You meet Joan Didion when you are ready. You have probably seen her name on lists of greatest writers or “Writers You Should Read” listicles. I met Didion at a party, in conversation where this girl gashed my conversation about Audre Lorde for Didion. It left a permanent disdain of Didion; who was she and why did her importance undermine Lorde? For years I would aggressively circumvent recommendations of Didion and her work. But Didion, and the documentary, “The Center Will Not Hold” directed by her nephew Griffin Dunne, made its way to me as a college senior hungry for a writer-success story, so I gave in and officially met Didion.

The first half of the documentary is a beautiful story of a UC Berkeley student and writer who won a writing competition by Vogue. And like any star, they must make the voyage to New York City to primarily write, as well as to mingle and twirl with literary elite drinking champagne over conversations of the perils of feminism in buildings covered in ivy. Didion did, leaving California for New York’s Vogue office, where she wrote a popular column alongside working on her first novel, “Run River.” It’s this first half of the documentary — the transition between college student into young adult — that needled on my own anxieties of graduating and making it on my own. A writer’s fairytale, to be taken like a vitamin as a healthy dosage of optimism and inspiration against the easy, cliche, but real costs of living a life to write.

Today, because of the internet, those LA-to-NYC fairytales are sparse and ever so rare. Writing is a world of freelancing, where even Pulitzer Prize-winning writers like Wesley Morris slash the myth of an origin story. Morris says a lot of it just happened. Another writer, Doreen St. Felix, similarly says it just happened on Twitter, and snowballed from one writing gig into another. Now, after three years of freelancing, she is a staff writer for the New Yorker, she casually interviews people like Zadie Smith. This myth, or absence of myth, leaves me thinking of the different possibilities writers emerge as stars in the literary world — one that holds prerequisites to be portrayed as divine patron saints of writing. Others are simply not afforded the luxury of being a myth. Institutions refuse to mold writers, writers of color as patrons and saints. If they do it is only to cathedralize their own institution’s taste.

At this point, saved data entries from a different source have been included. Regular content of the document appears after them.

First-principles data

| Compound | Space group | System | observed | Method | Remark | Result |
|---|---|---|---|---|---|---|
| Ru2CuAl | Fm-3m | - | - | PET-OMat-S (machine-learned potential) | - | lowest Γ-point phonon frequency excluding acoustic modes (imaginary reported as negative) 137.1 cm^-1 |
| Ta4CuNi2 | Cmmm | - | - | WC | - | calculated bandgap 0.00 eV |
| MnO | P42/mmc | - | MnO (Fm-3m): highest zone-centre phonon = 267 cm⁻¹ (295 K, infrared reflectivity) | HSE06 | not the ground state; doubtful; without LO-TO splitting | top zone-centre optical mode 594 cm^-1 |
| V4Mo3 | R-3m, No. 166 | - | - | TM | - | near-Fermi-level density of states (DOS, window half-width ≈ 0.2 eV) 0.906 states/eV per atom |
| alpha-titanium | - | applied [0001]–[11-20] shear of +1.8% | - | r2SCAN | - | avg. NN distance rNN 2.850 Å; minimum first-shell coordination distance d_min of Ti 2.850 Å; maximum distance from Ti to its first-shell neighbors 2.936 Å |
| Cs2K2OAt2 | I4/mmm, No. 139 | - | - | r2SCAN+D3(BJ) | - | volume 41.1 Å^3/atom |
| Y4MgAg | P4/mmm, No. 123 | - | - | MACE-MPA-0 (machine-learned potential) | - | GH 20.05 GPa; VRH-averaged elastic modulus E 51.52 GPa; stiffness matrix element C11 68.35 GPa; stiffness matrix element C12 23.37 GPa; stiffness matrix element C13 34.59 GPa; stiffness matrix element C33 42.81 GPa |
| GeTeI | P-1, No. 2 | - | - | r2SCAN+D3(BJ) | - | frequency of the highest optical mode at Γ in the computed cell 277.5 cm^-1 |
| MoZnInF6 | P312, No. 149 | - | - | PBEsol | - | compression modulus 36 GPa |
| NaIr2 | Fd-3m, No. 227 | - | - | HSE06 | - | Voigt-Reuss-Hill Poisson ratio ν_VRH 0.349 |
| Mg2CdSnTe4 | P2/m | - | - | SevenNet-0 (machine-learned potential) | - | GH 19.07 GPa; VRH-averaged elastic modulus E 50.38 GPa; frequency of the highest optical mode at Γ in the computed cell 212.9 cm^-1; Voigt-Reuss-Hill Poisson ratio ν_VRH 0.321; polycrystalline longitudinal sound velocity 3.573 km s⁻¹; transverse sound velocity vt of the polycrystalline aggregate 1.835 km s⁻¹ |
| SnHfSi2O8 | C2/m, No. 12 | - | - | PET-OMAD-S (machine-learned potential) | - | GH 130.2 GPa; VRH-averaged elastic modulus E 331.5 GPa; Voigt-Reuss-Hill Poisson ratio ν_VRH 0.273; polycrystalline longitudinal sound velocity 7.921 km s⁻¹; transverse sound velocity vt of the polycrystalline aggregate 4.425 km s⁻¹; Debye temperature (elastic) 680.4 K |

So, as I watch the documentary, I lose myself in the dream that is writing — for a career and for oneself. And I allow myself to lose myself in Didion’s myth of LA armageddon and her rigorous commitment to the craft.

The last half of the documentary zooms into Didion today, who looks sharper, one could even say meaner, but she is the same wise and stoic writer she was posing in that bleached white Camaro. It is not until the latter half where she unravels her losses — her husband and child died in 2003 and 2005, respectively — which is a departure from her early Californian cool youth, now transformed into an elderly wisdom, a wisdom only loss and grief can bestow.

In one scene, Obama awards her with a National Medal of Arts for her writing. In that scene, I remembered to later practice her writing routine.  She would wake up at an early time, early enough to get something done before midday and to not release herself from her room until midday for a cold Coca Cola and a (cliche) cigarette. A writers room and schedule that took Didion’s essays and novels — like panels of a mural of Californian eccentricities, its apocalyptic weather recalling her later life’s work of cooler shades of blue, solemn and wise — driven by a compulsion to jolt down the feeling, memory and images that can not escape one’s mind. It could only be written away.